26 years after tragedy.
April 19 marks 26 years since the bombing of the Alfred P. Murrah Federal Building. If you were in Oklahoma in 1995, you remember exactly where you were when you heard the news. It was an act of senseless violence our nation had never seen before – an act that not only shook us to our core, but one that elicited an incredible reaction from first responders and an outpouring of support from around the world.
We’re exploring one of Oklahoma City’s most formative events and the beauty that arose from its healing. Come along and join us in finding Common Ground on the Sacred Ground of the Oklahoma City National Memorial & Museum.
An impact of historic proportions
The events of April 19, 1995, directly or indirectly impacted all of us: as a city, as a state and as a nation. Prior to the September 11 attacks in New York City, the Oklahoma City bombing was the deadliest terrorist attack in the history of the country. To this day, it remains one of the deadliest acts of domestic terrorism in history. An event of this magnitude sparked an overwhelming response of unity and compassion from the entire nation. In 1995, Oklahoma City Mayor Ron Norick appointed a 350-member task force to find a way to remember this tragic event. By 1999, the Task Force had birthed the vision of a memorial to remember those who were killed, those who survived and those changed forever – now the mission statement of the Memorial and Museum.
Inside the State-of-the-Art Museum
Inside the Memorial Museum is an interactive learning experience that details the stories and events of April 19, as well as the world’s response in its aftermath. Through interactives, galleries and theaters, you’ll be bolstered by the resolve, strength and resilience shown by the city, state and nation. Download the free Stronger Together app for your Museum tour and you’ll get to meet six storytellers who share personal experiences of those they represent: survivor, first responder and more. Your tour ends at the Murrah Plaza Overlook, which offers a sobering view of the Memorial and Museum grounds with the Oklahoma City skyline in the background.
Hear stories from those who lived it
On select days, before the Memorial Museum opens to the general public, ticketholders have the chance to experience first-hand stories from those most affected by the OKC bombing. These private EYEwitness Tours allow those individuals to share personal accounts from that day forward. Don’t miss the next scheduled EYEwitness Tour with Richard Williams, Survivor, on April 16. Tickets are available now.
Sacred Grounds of the Outdoor Symbolic Memorial
What once was the footprint of the Alfred P. Murrah Building is now home to the Outdoor Symbolic Memorial comprised of the expansive Reflecting Pool between the Gates of Time, the Field of Empty Chairs, Survivor Wall, Rescuers’ Orchard and the Survivor Tree. At night, the monumental Gates of Time, which frame the moment of destruction, and the Field of Empty chairs are illuminated by a soft, warm glow that deserves a second visit of its own. Each of the 168 chairs represents someone who was killed and bears their name.

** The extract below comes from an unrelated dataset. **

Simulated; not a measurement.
{"formula": "ScNbCo2Bi2", "space_group": "Pmn2_1", "property": "lattice thermal conductivity", "of": {"temperature_K": 300}, "method": {"name": "the phonons' Boltzmann equation with three-phonon, four-phonon and isotope scattering, and wave-like tunnelling between branches, on forces from r²SCAN", "program": "The DFT code, phono3py 4.13 and FourPhonon 1.3, with our own scripts for the force constants", "known_error": "In our test of r²SCAN near 300 K on 44 crystals that are bonded in three dimensions, it lay typically 13% above single crystals' measured values and 50% above polycrystals', and one in ten was off by a factor of 2."}, "notes": ["The conductivity is a mean over directions, for the perfect lattice as it is at 0 K, whether or not that survives to this temperature.", "The force constants were fitted to the forces in 118 randomly displaced supercells, with Born charges found by perturbation theory with r²SCAN.", "The strongest bonds set the cubic forces' share, which says little of a loosely held atom.", "The carriers' medians are weighted by the heat that each mode carries, and that of the free path needn't be the product of the other two. These medians follow whichever modes still carry the heat, so more scattering can raise them.", "Branches are counted from the lowest at each wavevector.", "The phonons' mesh has 819 wavevectors, and a listed mode's share of the heat is that of all its equivalent wavevectors together. The modes nearest Γ also stand for the longer waves that the mesh misses, so their shares, and those of the lowest frequencies, depend on the mesh.", "Tunnelling between branches is in the conductivity, and is left out of the shares of the heat and of the medians.", "The grains' walls are taken to scatter every phonon. The values by axis within one grain include tunnelling.", "The crystal is taken as perfectly ordered, and any mixing of its elements on one kind of site, as in a solid solution, would usually lower the conductivity, and greatly if their masses differ widely.", "An element's sites are numbered in the order in which the structure lists them.", "Wavevectors q are in the reciprocal axes of the conventional cell.", "The vibrations are calculated without spin–orbit coupling, which can shift them with such heavy atoms.", "The remaining notes are on the crystal's structure and ground state.", "r²SCAN puts the magnetic metals Cr, Fe and Co too low in energy beside many of their compounds, so one that has been made can seem unstable, most of all where that element is among its competing phases."], "caution": "The crystal's structure or ground state is in some doubt; see the notes after the results.", "structure": {"cell": {"a": 4.323, "b": 8.624, "c": 6.109}, "sites": [["Sc", "2a", 0, 0.1251, 0], ["Nb", "2a", 0, 0.6251, 0.0271], ["Co", "2a", 0, 0.3864, 0.2817], ["Co", "2a", 0, 0.8574, 0.2451], ["Bi", "2a", 0, 0.1213, 0.5], ["Bi", "2a", 0, 0.6283, 0.5297]], "relaxed_in": "r²SCAN", "starting_structure": "a calculated one from the Open Quantum Materials Database"}, "values": {"conductivity_W_per_m_K": 11, "conductivity_by_axis_W_per_m_K": {"a": 11, "b": 9.6, "c": 12}, "isotopically_pure_conductivity_W_per_m_K": 11, "conductivity_in_100_nm_grains_W_per_m_K": 6.3, "conductivity_by_axis_within_one_100_nm_grain_W_per_m_K": {"a": 6.3, "b": 5.5, "c": 7.2}, "frequency_below_which_heat_is_carried_in_100_nm_grains_cm-1": {"50%": 71, "90%": 111}, "percent_of_heat_by_the_lowest_three_branches_in_100_nm_grains": 55, "lattice_thermal_diffusivity_mm2_per_s": 5.4, "isochoric_heat_capacity_MJ_per_m3_K": 2.05, "heat_carriers": {"median_free_path_nm": 70, "median_speed_km_per_s": 2.3, "median_lifetime_ps": 28, "percent_of_heat_capacity_that_carries_half_the_heat": 1.9}, "frequency_below_which_heat_is_carried_cm-1": {"50%": 61, "90%": 102}, "percent_of_heat_by_frequency_cm-1": {"0 to 40": 27, "40 to 60": 22, "60 to 80": 25, "80 to 100": 15, "100 to 120": 6, "over 120": 4}, "percent_of_heat_by_branch": {"1": 23, "2": 22, "3": 24, "4": 6, "5": 4, "6": 4, "7 to 36": 17}, "modes_that_carry_the_most_heat": [{"branch": 3, "at": "q = (1/13, 1/7, 1/9)", "equivalent_wavevectors": 8, "frequency_cm-1": 46, "speed_km_per_s": 4.3, "lifetime_ps": 47, "percent_of_heat": 2.1}, {"branch": 3, "at": "q = (1/13, 0, 1/9)", "equivalent_wavevectors": 4, "frequency_cm-1": 38, "speed_km_per_s": 4.4, "lifetime_ps": 69, "percent_of_heat": 1.8}, {"branch": 3, "at": "q = (0, 1/7, 0)", "equivalent_wavevectors": 2, "frequency_cm-1": 25, "speed_km_per_s": 4.5, "lifetime_ps": 110, "percent_of_heat": 1.6}, {"branch": 3, "at": "q = (1/13, 0, 0)", "equivalent_wavevectors": 2, "frequency_cm-1": 27, "speed_km_per_s": 4.5, "lifetime_ps": 97, "percent_of_heat": 1.5}, {"branch": 3, "at": "q = (0, 1/7, 1/9)", "equivalent_wavevectors": 4, "frequency_cm-1": 37, "speed_km_per_s": 4.4, "lifetime_ps": 60, "percent_of_heat": 1.5}, {"branch": 3, "at": "q = (1/13, 1/7, 0)", "equivalent_wavevectors": 4, "frequency_cm-1": 40, "speed_km_per_s": 4.8, "lifetime_ps": 43, "percent_of_heat": 1.3}, {"branch": 3, "at": "q = (0, 0, 1/9)", "equivalent_wavevectors": 2, "frequency_cm-1": 30, "speed_km_per_s": 4.9, "lifetime_ps": 66, "percent_of_heat": 1.2}, {"branch": 1, "at": "q = (1/13, 1/7, 1/9)", "equivalent_wavevectors": 8, "frequency_cm-1": 25, "speed_km_per_s": 2.4, "lifetime_ps": 89, "percent_of_heat": 1.2}], "heat_capacity_weighted_anharmonic_linewidth_percent_of_frequency": 0.53, "cubic_forces_at_classical_thermal_displacements_percent_of_harmonic": 13, "four_phonon_percent_of_heat_carrying_phonons_scattering": 4, "tunnelling_percent_of_conductivity": 1}, "ground_state": {"method": "r²SCAN", "program": "dft", "energy_above_hull_meV_per_atom": 57, "magnetic_order": "none"}, "notes_on_the_results": {"notes": ["The conductivity would be 5% higher without four-phonon scattering, and 1% lower in the relaxation-time approximation.", "Our own correction for the longest sound waves, which phono3py's mesh samples poorly, gives 8% of the conductivity.", "By the fitted force constants, the lowest optical mode at Γ is 73 cm⁻¹, moving the atoms mostly along c, with 79% of its kinetic energy on Bi (68% on Bi1 and 11% on Bi2) and 13% on Sc; and the lowest mode of the waves that double the cell, at q = (0, 1/2, 0), is 44 cm⁻¹, moving the atoms mostly along c, with 64% of its kinetic energy on Bi (49% on Bi2 and 15% on Bi1), 18% on Nb and 16% on Co (12% on Co1). A mode can be low because its atoms are heavy, so these shares needn't show which atom is held most loosely.", "A separate calculation of its harmonic spectrum, by frozen waves, found no imaginary mode at its own wavevectors.", "The remaining notes are on the crystal's structure and ground state.", "Spin–orbit coupling narrows the gap in r²SCAN little, if at all. In our tests on such compounds of Pb, Bi or Po, that gap was typically 20 to 30% narrower than HSE06's, which may itself be too wide."]}, "run_times": {"this_property": ["Drawing of randomly displaced supercells: 1 s on 4 vCPUs (AMD EPYC).", "r²SCAN single point, 116 runs: from 14 s (36 atoms, 12 k-points) to 1.9 min (60 atoms, 24 k-points) on 16 vCPUs, summing to 58 min.", "r²SCAN single point, 6 runs: from 49 s to 69 s (both of those: 48 atoms, 6 k-points) on 4 vCPUs (Intel Xeon), summing to 5.5 min.", "r²SCAN DFPT permittivity and Born charges with their ground state (12 atoms, 108 k-points, further k-points of its own for the field's response): 76 s on 16 vCPUs (Intel Xeon).", "phono3py and FourPhonon, phonon Boltzmann transport with three-phonon scattering and randomly sampled four-phonon processes, after a fit of force constants to given forces (12 atoms, 819 three-phonon q-points): 3.8 min on 16 vCPUs (AMD EPYC).", "Together these used 17 vCPU-hours."]}}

The Outdoor Symbolic Memorial was dedicated on April 19, 2000, the 5th Anniversary of the bombing. President Bill Clinton joined more than 20,000 people at the dedication.
World-Class Educational Resources
Young minds have the unique opportunity to learn this remarkable story through virtual activities, curated Lesson Plans and cutting-edge technology. The Inasmuch Uncover-Discover STEM Lab connects the past with the future for middle and high school students through a variety of science, technology, engineering and math concepts on giant touchscreens, stylus included! In an effort to share the lessons learned in classrooms around the country, the Memorial and Museum also has educator resources available online, from in-depth lesson plans to virtual school visits and Hope Trunks that bring archives right to your screen. Everything is available at no cost as a means of upholding the Memorial and Museum’s mission of keeping the story of April 19, 1995 alive.
Annual Remembrance | April 19, 2021
April 19 marks the 26th anniversary of the bombing and a private Remembrance Ceremony will be held for family members, survivors and first responders. After the ceremony, all visitors are invited to tour the Museum for free starting at 10 a.m. as part of Cox Community Day.